I have a time-series df of municipalities called, some of which have split off from another over time. I would like to sum up these pairs for the post-2004 years after they separated so that I can delete the split-off towns and create a real panel dataset without missing values for the earlier years.

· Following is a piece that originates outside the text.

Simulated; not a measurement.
{"material": "amorphous Nb₇₁Te₂₉ oxide", "family": "optical oxide films and glasses", "design": {"base": "Nb", "second": "Te", "second_percent": 29, "third": null, "third_percent": 0, "fourth": null, "fourth_percent": 0}, "nominal_atomic_percent": {"Nb": 21.16, "O": 70.19, "Te": 8.64}, "method": "The learned potential PET-MAD-S 1.6 cooled 6 melts of about 104 atoms (starting temperature 3300 to 3900 K) at 73 to 87 K/ps, with its pressure corrected to DFT's, to 45% of their starting temperature, and then to 300 K in a few ps. r²SCAN+rVV10 then relaxed each glass's atoms and volume at 0 K. Springs kept the hot anions from pairing. So fast a quench leaves more disorder than a real glass has, and the composition may really crystallise or unmix. VASP then calculated the cells in r²SCAN+rVV10 at one k-point, without spin. A learned potential proposes how the ions follow a strain or a field, and directions in which it slides are pinned. That can leave one cell's modulus a fifth too high. The moduli are Voigt's averages, an upper bound. Neighbours are counted within 1.32 times the cation's usual distance to its three nearest anions, and their means are over the cations. The mean bond length averages each kind of bond's median. The formation energy is from the elements' crystals and molecules, with no correction. The electrons' responses are plain r²SCAN's. The spectrum is of independent electrons on a finer mesh, with the empty bands raised by HSE06's shift. Tauc's line is fitted where α is 30,000 to 200,000 per cm, and no gap is given where it ends well below the cells' lowest transitions. The index is at 633 nm, from ε∞ in a finite field, with that spectrum's dispersion.", "check_against_measurements": {"summary": "Against measurements on dense films and bulk glasses of oxides and oxynitrides, this method's mean error, and its root-mean-square error in a change, were: density 1% low and 5% (45 cases); Young's modulus 18% low and 21% (29 cases); index 1% high and 3% (34 cases); dielectric constant κ 3% low and 37% (76 cases); Tauc gap 13% low and 23% (31 cases, and 1 with no value). Over amorphous materials of all sorts, they were 1% high and 2% for 50 bond lengths, and 1% high and 13% for 53 coordination numbers. No formation energy or thermal conductivity was compared.", "properties": {"density": {"bar": "met", "least_change_taken_as_resolved": "12%"}, "Young's modulus": {"bar": "missed, with an error in a change of 21% (23% among films), against a bar of 11% and 64% for predicting no change", "least_change_taken_as_resolved": "26%"}, "refractive index": {"bar": "missed, with an error in a change of 4.1% among films, against a bar of 3.5% and 19% for predicting no change", "least_change_taken_as_resolved": "7%"}, "dielectric constant κ": {"bar": "missed, with an error in a change of 37% (45% among films), against a bar of 15% and 90% for predicting no change", "least_change_taken_as_resolved": "57%"}, "Tauc gap": {"bar": "missed, with an error in a change of 23%, against a bar of 9% and 39% for predicting no change", "least_change_taken_as_resolved": "26%"}, "mean bond length": {"bar": "missed, with an error in a change of 2.7% among films, against a bar of 2% and 22% for predicting no change", "least_change_taken_as_resolved": "4%"}, "mean coordination number": {"bar": "missed, with an error in a change of 13% (15% among films), against a bar of 10% and 69% for predicting no change", "least_change_taken_as_resolved": "17%"}}}, "density_g_per_cm3": {"mean": 4.622, "standard_error": 0.09, "cells": 6}, "youngs_modulus_gpa": {"mean": 62.489, "standard_error": 3.359, "cells": 6}, "refractive_index": {"mean": 2.181, "standard_error": 0.031, "cells": 4}, "static_dielectric_constant": {"mean": 25.681, "standard_error": 0.998, "cells": 4}, "tauc_gap_ev": {"mean": 3.92, "standard_error": 0.037, "cells": 4}, "mean_coordination": {"mean": 5.102, "standard_error": 0.05, "cells": 6}, "mean_bond_length_angstrom": {"mean": 1.953, "standard_error": 0.003, "cells": 6}, "formation_energy_ev_per_atom": {"mean": -2.392, "standard_error": 0.005, "cells": 6}, "neighbours": {"Nb": {"O": {"number": 5.644, "median_distance_angstrom": 1.962}}, "O": {"Nb": {"number": 1.701, "median_distance_angstrom": 1.962}, "Te": {"number": 0.466, "median_distance_angstrom": 1.92}}, "Te": {"O": {"number": 3.778, "median_distance_angstrom": 1.92}}}, "spectrum": {"note": "Near and below the gap it includes the defect states that so fast a quench leaves.", "photon_energy_ev": [2.9, 3.4, 3.9, 4.4, 4.9, 5.4, 5.9, 6.4, 6.9], "epsilon_2": [0.0, 0.0, 0.036, 0.722, 2.567, 4.885, 6.08, 6.15, 5.702]}, "notes_on_the_results": {"remarks": ["HSE06's highest filled and lowest empty levels at Γ, which may be a defect's, lie 4.06, 3.74, 3.79, 4.05 eV apart in the cells. It puts the six levels on each side of the gap 0.98 eV further apart, on average, than r²SCAN does.", "Tauc's line is fitted to the cells' mean r²SCAN spectrum of independent electrons, raised by that much, where α is 30,000 to 200,000 cm⁻¹. α first reaches 10,000 cm⁻¹ at 4.10 eV and 100,000 cm⁻¹ at 4.60 eV.", "The cells' own indices are 2.262, 2.172, 2.178, 2.111, and those cells' mean density is 4.683 g/cm³."]}, "run_times": ["melt and quench on the learned potential PET-MAD-S 1.6 (with VASP's single points, to correct its pressure), 6 runs (104 atoms): 7,315 to 8,002 s each on 4 vCPUs (AMD EPYC).", "r²SCAN+rVV10 relaxation in VASP, 6 runs (104 atoms): 481 to 1,300 s each on 16 vCPUs (AMD EPYC, Intel Xeon).", "r²SCAN response to a field in VASP, 4 runs (104 atoms): 2,288 to 5,739 s each on 16 vCPUs (AMD EPYC, Intel Xeon).", "r²SCAN+rVV10 force constants in VASP, 4 runs (104 atoms): 452 to 1,067 s each on 16 vCPUs (AMD EPYC, Intel Xeon).", "r²SCAN+rVV10 elastic constants in VASP, 6 runs (104 atoms): 799 to 2,028 s each on 16 vCPUs (AMD EPYC, Intel Xeon).", "HSE06 levels in VASP, 4 runs (104 atoms): 188 to 411 s each on 16 vCPUs (AMD EPYC, Intel Xeon).", "r²SCAN optical spectrum in VASP, 4 runs (104 atoms): 678 to 1,278 s each on 16 vCPUs (AMD EPYC).", "r²SCAN response to a field in VASP (again, by damped steps, as the Born charges had missed their sum rule) (104 atoms): 5,097 s on 16 vCPUs (AMD EPYC)."]}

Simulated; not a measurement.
{"formula": "Zr3TiF15", "space_group": "C2/c", "property": "effective masses", "method": {"name": "r²SCAN+U without spin–orbit coupling or phonons, as the bare bands' conductivity masses, averaged over each edge's carriers at 300 K", "program": "The DFT code and BoltzTraP2 26.3.1"}, "notes": ["A carrier's mass is the harmonic mean over directions.", "The distance to the next band is the least at one k-point, among the states within 0.1 eV of the edge.", "A density-of-states mass is that of one band with both spins which would hold as many carriers.", "The moments are held in their order, which a real crystal may have lost at 300 K. Another order, even of nearly the same energy, can halve or double a heavy mass.", "Values are capped at 50 mₑ. A heavier mass is only rough, and the interpolation's noise can make it far too light.", "These masses can depend strongly on the U, and with the same U two codes differed by a quarter in one of our tests. Real carriers in such a crystal may hop as small polarons, which are left out.", "The remaining notes are on the crystal's structure and ground state.", "In our tests on five chlorides and bromides, the gap in r²SCAN with a U was up to 1.5 eV too narrow. We have tested no fluoride, whose gap may be several eV too narrow.", "r²SCAN+U can choose the wrong magnetic order, or give one to a crystal that really has none.", "A U can give moments to a compound with one d electron that really has none, as it does the metal SrVO₃, and VO₂, whose ions really pair.", "With a U, an order of the d orbitals can distort a crystal far more than it really does."], "caution": "Some of these results are doubtful; see the notes after them.", "values": {"electron_mass_mₑ": 9.9, "electron_masses_by_direction_mₑ": {"at 11° from [10−1]": 6.7, "at 4° from [101]": 13, "along b": 14}, "electron_density_of_states_mass_mₑ": 5.4, "effective_density_of_conduction_states_at_300_K_per_cm3": 3.2e+20, "conduction_bottom_at": "Γ", "distance_to_the_next_conduction_band_of_its_spin_eV": 0.0, "distance_to_the_conduction_bottom_of_the_other_spin_eV": 0.22, "hole_mass_mₑ": 30, "hole_masses_by_direction_mₑ": {"along c": 11, "along b": "over 50", "normal to the bc plane": "over 50"}, "hole_density_of_states_mass_mₑ": 15, "effective_density_of_valence_states_at_300_K_per_cm3": 1.4e+21, "valence_top_at": "Γ", "distance_to_the_next_valence_band_of_its_spin_eV": 0.0, "distance_to_the_valence_top_of_the_other_spin_eV": "over 3"}, "structure": {"cell": {"a": 10.193, "b": 11.935, "c": 7.868, "beta": 105.48}, "sites": [["Zr", "4e", 0, 0.1819, 0.25], ["Zr", "8f", 0.2153, 0.4659, 0.3191], ["Ti", "4e", 0, 0.7507, 0.25], ["F", "4e", 0, 0.4587, 0.25], ["F", "8f", 0.0242, 0.2545, 0.0133], ["F", "8f", 0.1143, 0.0666, 0.1462], ["F", "8f", 0.1431, 0.1332, 0.7803], ["F", "8f", 0.144, 0.1027, 0.4596], ["F", "8f", 0.1447, 0.3639, 0.7747], ["F", "8f", 0.1567, 0.2983, 0.3232], ["F", "8f", 0.1613, 0.4837, 0.0472]], "relaxed_in": "r²SCAN+U (U = 1.4 eV on Ti)", "starting_structure": "a guess, made by putting other elements into another crystal's structure, and relaxing or resizing it with learned potentials"}, "ground_state": {"method": "r²SCAN+U", "program": "dft", "energy_above_hull_meV_per_atom": 0, "magnetic_order": "ferromagnetic", "kind_of_order_is_decided_in_this_method": false}, "notes_on_the_results": {"notes": ["Holes, whose edge lies at Γ: 10.6 mₑ along c, 230 along b and 310 normal to the bc plane, with a harmonic mean of 29.6. Their density-of-states mass, that of one band with both spins which would hold as many carriers as all their valleys do, is 14.9 mₑ. Two bands of one spin meet at the edge, to within 5 meV. The other spin's edge lies about 4.12 eV lower.", "The remaining notes are on the crystal's structure and ground state.", "The crystal's relaxation began in space group R-3c with 38 atoms in the primitive cell, and didn't keep that symmetry.", "The magnetic order is undecided, since the lowest states are too close to rank with confidence."], "on_the_method": {"known_error": "We have no test on magnets or on bands as narrow as its electrons' and holes', whose masses depend strongly on the functional and the U, and whose real carriers often hop as small polarons."}}, "run_times": {"this_property": ["r²SCAN+U single point with band energies, 5 runs (38 atoms, 96 k-points, spin-polarised): from 50 s (bands at 1 k-point) to 6.5 min (bands at 320 k-points) on 16 vCPUs (Intel Xeon), summing to 14 min.", "BoltzTraP2, band interpolation and Boltzmann transport (38 atoms, 14 bands, 158 irreducible k-points): 4 s on 4 vCPUs (AMD EPYC).", "Together these used 3.9 vCPU-hours."]}}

These are two lists of town names as they are recorded in the df
past = c("town_1","town_2","town_3") # larger towns recorded throughout the dataset
present= c("town_1_split","town_2_split","town_3_split") # new municipalities that split off over time
This is a list of columns across which I want to sum the pairs above
col_list = c("col1","col2","col3")
I tried to solve the problem with a loop with seq_along
for(i in seq_along(past)){
df[df$town == past[i] & df$year> 2004, col_list] =
sum(df[df$town == past[i] & df$year> 2004, col_list],
df[df$town == present[i] & df$year> 2004,col_list], na.rm = T)}
However, I receive the following error message, even though I use na.rm = T above.
Error: Can't use NA as row index in a tibble for assignment.
Backtrace:
1. base::`[<-`(...)
2. tibble:::`[<-.tbl_df`(...)
3. tibble:::tbl_subassign(x, i, j, value, i_arg, j_arg, substitute(value))
4. tibble:::tbl_expand_to_nrow(x, i)
Any help would be appreciated!